In addition to the aforementioned methods, Lannoye et al. [21] proposed a set of metrics aimed at identifying flexibility deficiencies in power systems, which include Periods of Flexibility Deficits, Insufficient Ramping Resource Expectation (IRRE), and Expected Unserved Ramping [5]. Among these, the IRRE has become particularly prominent as a metric for quantifying the risk of ramping resource shortages in power systems.
The IRRE was developed to quantify the anticipated frequency of instances in which a power system is unable to accommodate upward or downward net load ramps. This metric is determined by calculating the cumulative density function of available ramping resources, enabling system operators to pinpoint periods where ramping capacity may be insufficient. The IRRE has proven to be an effective tool in evaluating flexibility, particularly in systems with a high penetration of variable VRESs, offering valuable insights for both short-term operational planning and long-term system adequacy.
In the study by Lannoye et al. [7], the IRRE was employed to evaluate the flexibility of power systems with significant renewable integration. The results demonstrated the efficacy of the IRRE in identifying vulnerabilities during periods of large net load ramps, showing that inadequate flexibility planning could lead to costly emergency operations [6]. Similarly, Andrychowicz et al. [22] examined the application of IRRE in European power systems, highlighting the increasing importance of ramping capability as VRES penetration rises [22].
Abdin et al. [23] used IRRE on assessing operational flexibility in power system planning, especially as VRES penetration increases. The study suggests that metrics like IRRE are instrumental in identifying periods of flexibility shortages, helping planners to optimize both investments and operations. Liu et al. [24] used IRRE to highlight the importance of integrating flexibility metrics into capacity planning for systems with high renewable energy penetration. Without considering flexibility, power systems may face increased risks of unreliability, particularly during periods of high variability in renewable output.
Papayiannis et al. [25] investigates the flexibility and cost assessment of the Greek power system for the period between 2021 and 2025, with a focus on estimating reserve requirements. The use of the IRRE metric indicated the time horizons with the highest risks for ramping insufficiency, enabling a more detailed assessment of the system’s flexibility needs in the face of growing renewable integration.
Bai et al. [3] analyzed flexibility in systems with different renewable penetration rates, proposing the evaluation of the “renewable energy flexibility confidence capacity,” a metric that incorporates the variability of renewables with operational reliability. Their study showed that employing IRRE and other indices can help optimize the integration of renewable energy without compromising system stability [3].
*****
## Prompt
According to the text on power system flexibility metrics, which country's power system did Papayiannis et al. study, and for what period?
*****
DFT results

DFT (r2SCAN) gives tetragonal zirconium rhenium silicide ZrReSi in P4122, No. 91 a formation energy of -0.6 eV per atom.

DFT (r2SCAN) gives BaNb4O11 in P6322 a formation energy of -3.0 eV per atom.

r²SCAN+rVV10 predicts that monoclinic B12BeN2 in C2/c, No. 15 has a formation energy of -0.5 eV per atom.

DFT (r2SCAN) predicts that trigonal Co3HSi6 in P-3m1, No. 164 has a formation energy of -0.3 eV per atom.

DFT (r2SCAN) predicts that cubic magnesium zirconium oxide MgZr3O in Pm-3m, No. 221 has a formation energy of -1.1 eV per atom.

DFT (r2SCAN) predicts that Ni3Si in Pm-3m has a formation energy of -0.4 eV per atom. Experimentally, it has a formation enthalpy of -0.386 eV/atom (298 K).

DFT (r2SCAN) gives titanium dioxide(B) a formation energy of -3.3 eV per atom. Measurements on TiO2 (phase not stated) find a formation enthalpy of -3.247 eV/atom.

r²SCAN+rVV10 gives tetragonal Br4ClInK4 in I4/m, No. 87 a formation energy of -1.8 eV per atom.

DFT (r2SCAN) gives cubic intermetallic Hf2ReAl in Fm-3m, No. 225 a formation energy of -0.4 eV per atom.

DFT (r2SCAN) predicts that trigonal N3NaSi2 in P31, No. 144 has a formation energy of -1.2 eV per atom.

DFT (r2SCAN) gives rhombohedral bismuth magnesium oxide Bi2Mg4O9 in R-3c, No. 167 a formation energy of -1.8 eV per atom.

DFT (r2SCAN) gives TiIr3Al2 in P4/mmm a formation energy of -1.0 eV per atom.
*****
## Answer area
The Greek power system, for the period between 2021 and 2025.